From Inflation to Recession
Peter St. Onge /
Editor’s note: This is a lightly edited transcript of the accompanying video from professor Peter St. Onge.
Regime journalists across America wet themselves last week as year-on-year ticked below 3% for the first time since 2021. As The New York Times put it, “Easing inflation has Democrats tasting victory.”
That’s quite a lot to taste for a 0.1% annual move in inflation—assuming you believe the numbers—especially considering inflation actually went up on the month.
In fact, a more sober reading is that inflation’s been stuck way above the Federal Reserve’s target as that famous transitory inflation logs its 40th month with no end in sight.
More important, falling inflation in a weakening economy is not what the party the communists—er, the journalists—think it is.
Why? Because inflation always falls in recessions. In fact, recessionary deflation is the very excuse Wall Street oligarchs used to install the Fed in the first place: By conflating recession and deflation they gaslit the public into a perpetual inflation machine.
The reason is because a recession means there’s leftover stuff nobody’s buying, so they have to cut the price to move it. Combine that with debt defaults—which effectively unprint dollars—and presto, prices go down.
Not because the Fed or Treasury Secretary Janet Yellen fancy footworked, but because they screwed it up so bad the registers aren’t ringing, and the debtors aren’t paying.
Going to the ticker, in the last four recessions since 1990, inflation has fallen hard every single time.
In 1990 it went from 6.4% to 2.8%—a 3.5-point drop.
In 2001 it dropped 2.5 points—3.7% to 1.2%.
In 2008 it was a 6.5-point drop—from 4.4% inflation to 2% deflation. That was a big one because of debt defaults during the 2008 financial crisis.
Even in the 2020 recession it dropped almost 2.5 points—2.5% to 0.2%.
Tally it up and in the last 35 years and recessions themselves dropped inflation by 3.7% on average.
In other words, that media darling 0.1-point drop could be a downpayment on a lot of pain to come.
Media will keep trying to spin molehills into mountains in hopes they can carry cackles over the finish line come November.

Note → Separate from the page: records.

at the r²SCAN+U level equals 4.40 W/m-K, its κ_L along c at room temperature (r2SCAN+U, phonon BTE) equals 4.80 W/m-K, its lattice thermal conductivity along the most conductive direction at room temperature (BTE, r2SCAN+U) equals 4.80 W/m-K and its directionally averaged isotopically pure lattice thermal conductivity κ_lat at room temperature from the Boltzmann transport equation with r²SCAN+U equals 3.88 W/m-K.
Within r2SCAN+U, CaVO2 (R-3m) (remark: without scattering by spins) is found to have a r2SCAN+U phonon thermal conductivity in the a direction at room temperature from Boltzmann transport theory of 33.07 W/m-K, a b-axis lattice thermal conductivity κ_l at room temperature from Boltzmann transport theory at the r²SCAN+U level of 33.07 W/m-K, a κ_L along c at room temperature (r2SCAN+U, phonon BTE) of 26.99 W/m-K, a lattice thermal conductivity along the most conductive direction at room temperature (BTE, r2SCAN+U) of 33.07 W/m-K and a directionally averaged isotopically pure lattice thermal conductivity κ_lat at room temperature from the Boltzmann transport equation with r²SCAN+U of 31.82 W/m-K.
Within r2SCAN+U, Pt4V2O9 (C2/c) (remark: without scattering by spins) is found to have a r2SCAN+U phonon thermal conductivity in the a direction at room temperature from Boltzmann transport theory of 5.80 W/m-K, a b-axis lattice thermal conductivity κ_l at room temperature from Boltzmann transport theory at the r²SCAN+U level of 4.39 W/m-K, a κ_L along c at room temperature (r2SCAN+U, phonon BTE) of 7.09 W/m-K, a lattice thermal conductivity along the most conductive direction at room temperature (BTE, r2SCAN+U) of 7.27 W/m-K and a directionally averaged isotopically pure lattice thermal conductivity κ_lat at room temperature from the Boltzmann transport equation with r²SCAN+U of 5.70 W/m-K.
Ba3Cu2O5 (Immm) was studied in r2SCAN+U (remark: without scattering by spins), where its r2SCAN+U phonon thermal conductivity in the a direction at room temperature from Boltzmann transport theory equals 4.49 W/m-K, its b-axis lattice thermal conductivity κ_l at room temperature from Boltzmann transport theory at the r²SCAN+U level equals 5.53 W/m-K, its κ_L along c at room temperature (r2SCAN+U, phonon BTE) equals 4.45 W/m-K, its lattice thermal conductivity along the most conductive direction at room temperature (BTE, r2SCAN+U) equals 5.53 W/m-K and its directionally averaged isotopically pure lattice thermal conductivity κ_lat at room temperature from the Boltzmann transport equation with r²SCAN+U equals 4.84 W/m-K.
Calculated properties

free-standing (010) slab of antipolar orthorhombic (Pbca) ZrO2 with 5 cation layers, pristine surface, indexed using lattice parameters 10.1, 5.3 and 5.1 Å by r2SCAN+rVV10 (remark: not checked against measurements) -> in-plane surface stress τ in the direction of the 5.08 Å cell vector (positive in tension) -2.18 N/m, surface stress perpendicular to the 5.08 Å cell edge (tensile positive) -4.24 N/m, absolute off-diagonal component of the surface stress tensor, with one axis along the 5.08 Å cell edge 0.00 N/m
amorphous Si3N4 with 4.3 NH2 and 4.3 NH per nm², reaction Ru(PhEt)(Et-chd) → Ru(PhEt)* + Et-chd (Ru(PhEt)(Et-chd) = (1-ethyl-1,4-cyclohexadiene)(ethylbenzene)ruthenium) at a full inhibitor layer of acetic acid (bound by AcOH + NH2* → C2H3O2* + NH3; 4.3 per nm²), less one molecule per cell,, 1.16 nm² cell by HSE06-D3(BJ)//r2SCAN+rVV10 (remark: not checked against measurements; from a constrained structure, not a true saddle; its edge-sharing tetrahedra may be unusually reactive; one patch of a glass that a learned potential made; the slab has a lower form) -> transition-state energy relative to the separated reactants 0.89 eV, shift of the transition-state energy by the inhibitor, inhibited less uninhibited surface, each at its best site 0.07 eV
bare ruthenium(0001), reaction [C5H7O2]* + Ru(chd)(CO)3 → [C5H7O2]Ru(chd)(CO)2* + CO (Ru(chd)(CO)3 = tricarbonyl(1,3-cyclohexadiene)ruthenium) at a full inhibitor layer of acetylacetone (enol) (bound by Hacac → C5H7O2* + ½ H2; 2.5 per nm²), 1.57 nm² surface unit cell by optB88-vdW//r2SCAN+rVV10 (remark: not checked against measurements; an unconfirmed saddle) -> transition-state energy relative to the separated reactants 0.89 eV, barrier height measured from the adsorbed state 1.80 eV
amorphous InGaZnO4 with a low mass density of 5.24 g cm⁻³, In atom (bonded to 5 O at 2.03 to 2.29 Å), pristine structure from quench run 7 by HSE06 on r2SCAN geometries (remark: such values missed their lab check, which had only other elements; a learned potential made the glass) -> ¹¹⁵In C_Q -140 MHz
F on O's site in amorphous In-Ga-Zn oxide (In:Ga:Zn = 5:1:6), at an O site originally bonded to Zn at 1.90 Å, Zn at 1.93 Å, In at 2.09 Å, Fermi level at the conduction band minimum, against ½F2 and ½O2 by HSE06 (relaxed in HSE06) (remark: a learned potential made the glass; not checked against measurements; one site in one model; includes a lasting rearrangement of the glass) -> energy required to form the defect in charge state +1 -1.45 eV
β1-NiZn, (101) surface orientation, in-plane transport direction orthogonal to [010], no grain boundaries, purely diffuse surface scattering by r2SCAN + a Boltzmann size-effect model (remark: not checked against measurements; its bulk resistivity comes from a calculation that missed its lab check) -> thin-film resistivity at 295 K and 5 nm thickness 8.75 uOhm cm, thin-film resistivity at 295 K and 10 nm thickness 6.32 uOhm cm, thin-film resistivity at 295 K and 20 nm thickness 4.94 uOhm cm
dissociation of an isolated ZrCl2(OH) molecule into ZrCl(OH) and Cl⁻ upon capture of a free electron by CCSD(T)//ωB97X-D3(BJ) (remark: not checked against measurements; a ground state's spin is unsure) -> thermodynamic energy threshold E_thr at 0 K 1.85 eV
bond cleavage in isolated Ti(CF3)Cl3⁻ giving TiCl3⁻ + CF3 by ωB97M-V//ωB97X-D3(BJ) (remark: not checked against measurements) -> dissociation energy at 0 K 3.01 eV
tetragonal P42/nmc Hf0.5Zr0.5O2 with Cd substituting 6.25% of the cation sites and charge-compensating vacancies on 3.12% of the O sites, σ = 0, single SQS configuration, Hf15Zr15Cd2O62 by r2SCAN+rVV10 (remark: the tetragonal cell is distorted, and is tetragonal only on average) -> mean qB(Cd) 1.36 e, mean qB(Hf) 2.73 e, mean qB(Zr) 2.69 e, mean qB(O) -1.35 e
corundum (Al2O3), N–H defect pair (N_{O}–H_{i}), charge -1, spin 1/2, about C1 symmetry, nucleus: Al with 6 O at 1.88 to 1.97 Å and 1 H at 1.93 Å, 1.93 Å from the atom with the most spin by r2SCAN on HSE06 geometries (remark: this charge is never the stable one; the isotropic part lacks core polarization) -> ²⁷Al Fermi contact coupling A_iso -26.8 MHz, ²⁷Al anisotropic hyperfine constant b (A∥ = a + 2b) 3.11 MHz
vacancy of Pb paired with a vacancy of O at the 180° domain wall on (100) in tetragonal PbTiO3, epitaxially strained to SrTiO3 along a and b, q = 0, defect sites (0, 0, 0) and (-0.5, -0.5, 0) in the nonpolar reference cell, 1 complex per 65 Å² of DW, DW constrained to migrate as a flat plane by r2SCAN+rVV10 (remark: not checked against measurements) -> intrinsic domain-wall motion barrier (no defect) for the same wall area 0.317 eV
cubic AlAs, Ge replacing As by DD-RSH-CAM (remark: this method missed its lab check) -> highest thermodynamically stable charge state 1 e, lowest stable net charge -1 e
gaseous Ru(PF3)4⁻, doublet, anion of: tetrakis(trifluorophosphine)ruthenium by ωB97X-D3(BJ) -> zero-point energy 1.135 eV
(2×4) mixed-dimer phase of the bare InP(001) surface, reaction AsH3(g) → AsH2* + H* (dissociative adsorption; AsH2 goes to the In atom and H to the P atom) at the two atoms of one dimer (bare In and bare P), surface cell area 2.77 nm² by r2SCAN+rVV10 (remark: this method missed its lab check on barriers) -> ΔE‡ (from the adsorbed state) 0.82 eV, transition-state energy relative to the separated reactants 0.31 eV, activation energy of the reverse reaction 1.36 eV
Y-doped wurtzite Al0.83Sc0.17N with Y on 4.17% of cation sites, σ = 0, single SQS configuration, Al38Sc8Y2N48 by r2SCAN+rVV10 -> longitudinal acoustic velocity along c (open circuit) 9.52 km/s
RuAl (Pm-3m), (3 -1 1) surface, unreconstructed, vicinal to Al-ended (100), third lowest-energy edge termination in PBEsol at midway chemical potentials, whose least coordinated atom is Al with 7 neighbours, with 1 fewer Al atom per period than the crystal and its terraces would have by r2SCAN+rVV10 on rescaled PBEsol geometries (remark: not checked against measurements; run without spin, though a magnetic state lies lower) -> vacuum work function 4.32 eV
In-Zn-O in the amorphous phase (In:Zn at. ratio 1:3), O atom (bonded to 2 In and 2 Zn; 3.17 Å from the defect) at an O vacancy (charge +2; the missing O was bonded to 4 In; nearest metals In at 2.2 Å, In at 2.5 Å, In at 2.6 Å, In at 2.6 Å and Zn at 2.9 Å) by r2SCAN (remark: not checked against measurements; a learned potential made the glass; without the cell's charged background, about 0.2 eV higher per unit of positive charge; with the core hole its sign may differ) -> O 1s XPS binding energy shift (initial-state approximation) referenced to the mean of all O sites in the defect-free film 0.46 eV, initial-state ΔBE(O 1s) vs. the same atom without the defect 0.10 eV
pair of neutral Kr and Re atoms in vacuum, spin treatment: unrestricted, state: lowest found by scalar-relativistic r2SCAN -> ⟨S²⟩ value at R = 1.4 Å 3.77, ⟨S²⟩ value at R = 1.5 Å 3.77, ⟨S²⟩ value at R = 1.6 Å 3.77, ⟨S²⟩ value at R = 1.8 Å 3.78, ⟨S²⟩ value at R = 2 Å 8.78, ⟨S²⟩ value at R = 2.2 Å 8.78
Co single atom on defective free-standing graphene with one C vacancy by HSE06+rVV10 on r2SCAN+rVV10 geometries (remark: the same calculation in r2SCAN+rVV10 missed its lab check) -> E_sheet + E_free atom − E_sheet+atom at the most stable site 6.16 eV, saddle-point energy for passing through, measured from the free-atom limit -3.08 eV, energy of the most strongly bound site measured from the adatom state on the pristine sheet -5.89 eV, energy of the penetration transition state referenced to the adatom on the pristine sheet -2.81 eV
gallium dangling bond back-bonded to three nitrogen atoms near the interface of SiO2 on polar GaN faces, 0.7 Å into the GaN from interface 1, the Ga face, (0001), of GaN against SiO2, total charge 0, reaction: Ga• + H2 → Ga-H + H by LC-ωPBE (remark: one path at one site in one model; the released atom ends up bonded, not free; an end point may not be fully relaxed; not checked against measurements) -> energy change from the isolated neutral dangling bond and gaseous H2 to the initial state 0.05 eV, energy of the transition state with respect to the neutral dangling bond plus free H2 0.96 eV, energy change from the isolated neutral dangling bond and gaseous H2 to the final state 0.49 eV, reaction energy referenced to isolated reactants, with the products fully separated 1.04 eV
4H-SiC (P63mc) with Al on 0.781% of the Si sites (3.8×10²⁰ cm⁻³), periodic array of neutral dopants, site beside 4 C (hexagonal), at the undoped r2SCAN lattice, site symmetry 3m, no spin-orbit coupling by r2SCAN (remark: the same calculation in HSE06 missed its lab check; another form is close in energy, and other methods may prefer it) -> optical effective mass of the undoped host at the same hole concentration in the rigid-band approximation 1.19 m₀, ħω_p (unscreened, undoped host in the RBA, equal hole density) 0.663 eV
gadolinium-doped ZrO2 in the polar Pca2_1 phase, Gd on 6.25% of cation sites with compensating V_O on 1.56% of O sites, film orientation (111), -1% biaxial strain, Zr30Gd2O63 simulation cell, one quasi-random structure by r2SCAN+rVV10 -> effective coordination number of Gd 7.0, mean bond length of gadolinium atoms 2.320 Å, effective coordination number of Zr 6.6, mean bond length of zirconium atoms 2.137 Å, effective coordination number of O 3.4, mean bond length of oxygen atoms 2.143 Å
LiAu3 (Pm-3m, No. 221) by RPBE -> cell length a 4.105 Å [observed: a = 3.973 Å (diffraction)]
reaction CF3CHFCHF2⁺(g) → CF3CHF⁺(g) + CHF2(g), parent molecule: 1,1,1,2,3,3-hexafluoropropane by ωB97M-V//ωB97X-D3(BJ) (remark: not checked against measurements) -> dissociation energy at 0 K 1.72 eV
Si2Cl6(ads) on Mo5Si3(110) with Si termination by detailed balance with unit sticking on rev-vdW-DF2 (remark: this method missed its lab check on binding energies) -> common logarithm of the desorption rate coefficient k_des in s⁻¹ at 200 °C 11.9, common logarithm of the desorption rate coefficient k_des in s⁻¹ at 300 °C 12.7, common logarithm of the desorption rate coefficient k_des in s⁻¹ at 400 °C 13.2
amorphous In-Ga-Zn-O (In:Ga:Zn = 1:2:1), Ga atom (bonded to 4 O; 2.12 Å from the defect) at an O vacancy (charge +2; the missing O was bonded to 1 In and 2 Ga; nearest metals In at 1.8 Å, Ga at 2.1 Å, Ga at 2.9 Å, Zn at 3.2 Å and Ga at 3.3 Å) by r2SCAN (remark: such values missed their lab check; a learned potential made the glass) -> ⁷¹Ga NMR quadrupolar coupling parameter C_Q 22.1 MHz, quadrupole asymmetry parameter η 0.30
Ge-I, vacancy–O defect pair (V_{Ge}–O_{i}), at the measured lattice, charge -1, spin 1/2, about Cs symmetry, nucleus: Ge with 4 Ge at 2.45 to 2.49 Å, 7.51 Å from the atom with the most spin by HSE06 (remark: probably depends on the cell's size; sensitive to the k-mesh; the isotropic part lacks core polarization) -> ⁷³Ge hyperfine principal value A1 (ordered by increasing magnitude) -15.9 MHz, ⁷³Ge principal hyperfine coupling constant of intermediate magnitude -16.5 MHz, principal component of A(⁷³Ge) with the largest absolute value -19.8 MHz
gas-phase dissociative ionization e⁻ + TiCl3(OtBu) → TiCl3 + OtBu⁺ (rearranged) + 2 e⁻ by ωB97M-V//ωB97X-D3(BJ) (remark: not checked against measurements) -> thermodynamic energy threshold E_thr at 0 K 9.85 eV
aqueous conversion of [Ta(C4H2O4)(OH)3(H2O)] (octahedral, singlet, ligand bound by 2 carboxyl O) to [Ta(C4H3O4)(OH)4(H2O)] (octahedral, singlet, ligand bound by 1 carboxyl O, protonated at carboxyl O), balanced by liquid water; ligand, in any protonation state: maleate by LC-ωPBE-D3(BJ)/SMD//B3LYP-D4 with no outer waters (remark: not checked against measurements) -> standard-state Gibbs free energy change (25 °C) 6.5 kJ/mol
Pd-for-Ru substitution in amorphous Ru50Ta50, avg. over sites by PBEsol on r2SCAN geometries (remark: not checked against measurements; a learned potential made the glass; only 2 sites gave a value) -> substitution energy relative to bulk Pd and bulk Ru -0.13 eV
gaseous SeMe(OMe) by PBE0-D3(BJ) -> dipole moment 1.83 D, highest occupied molecular orbital eigenvalue, ε_HOMO -6.27 eV, computed ΔE_HOMO-LUMO 5.52 eV, zero-point energy (ZPE) 207.3 kJ/mol, standard entropy S° at 298 K 337 J/(mol K), harmonic IR peak position of the most intense band 1077 cm⁻¹
MgO (Fm-3m, No. 225), vacancy–vacancy defect pair (V_{Mg}–V_{O}), charge +1, spin 1/2, about C4v symmetry, nucleus: O with 6 Mg at 2.08 to 2.14 Å, 2.95 Å from the atom with the most spin, mean of 4 alike by PBEsol on HSE06 geometries -> ¹⁷O A_iso -1.33 MHz, ¹⁷O dipolar hyperfine coupling T (A∥ = a_iso + 2T) -6.47 MHz, quadrupolar coupling constant χ of oxygen-17 -0.80 MHz, local spin population from Voronoi analysis 0.040 electrons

But we know from rising federal spending that inflation isn’t going anywhere. Meaning any improvement is likely coming from the slowing economy itself—unsold goods, unemployed workers, and lower energy prices as people cut back on driving—which surveys say they already are.
So, what’s next? In theory the Fed’s supposed to delicately balance inflation and unemployment. In fact, today the Fed is painting itself into a tighter and tighter corner, trapped between spending-driven inflation and inflation-driven job losses.
The one solution—cutting federal spending—is the one solution they will never do. Because federal spending is the whole point of having a central bank. It’s the government’s payback for handing Wall Street a license to print money.
I mentioned last week how easy it is to get out of this, to back the dollar with hard money so they can’t inflate.
Instead, as always, the Fed will pretend everything is fine—and the media will dutifully play along—right up until the day they all sing as one how nobody could have seen it coming.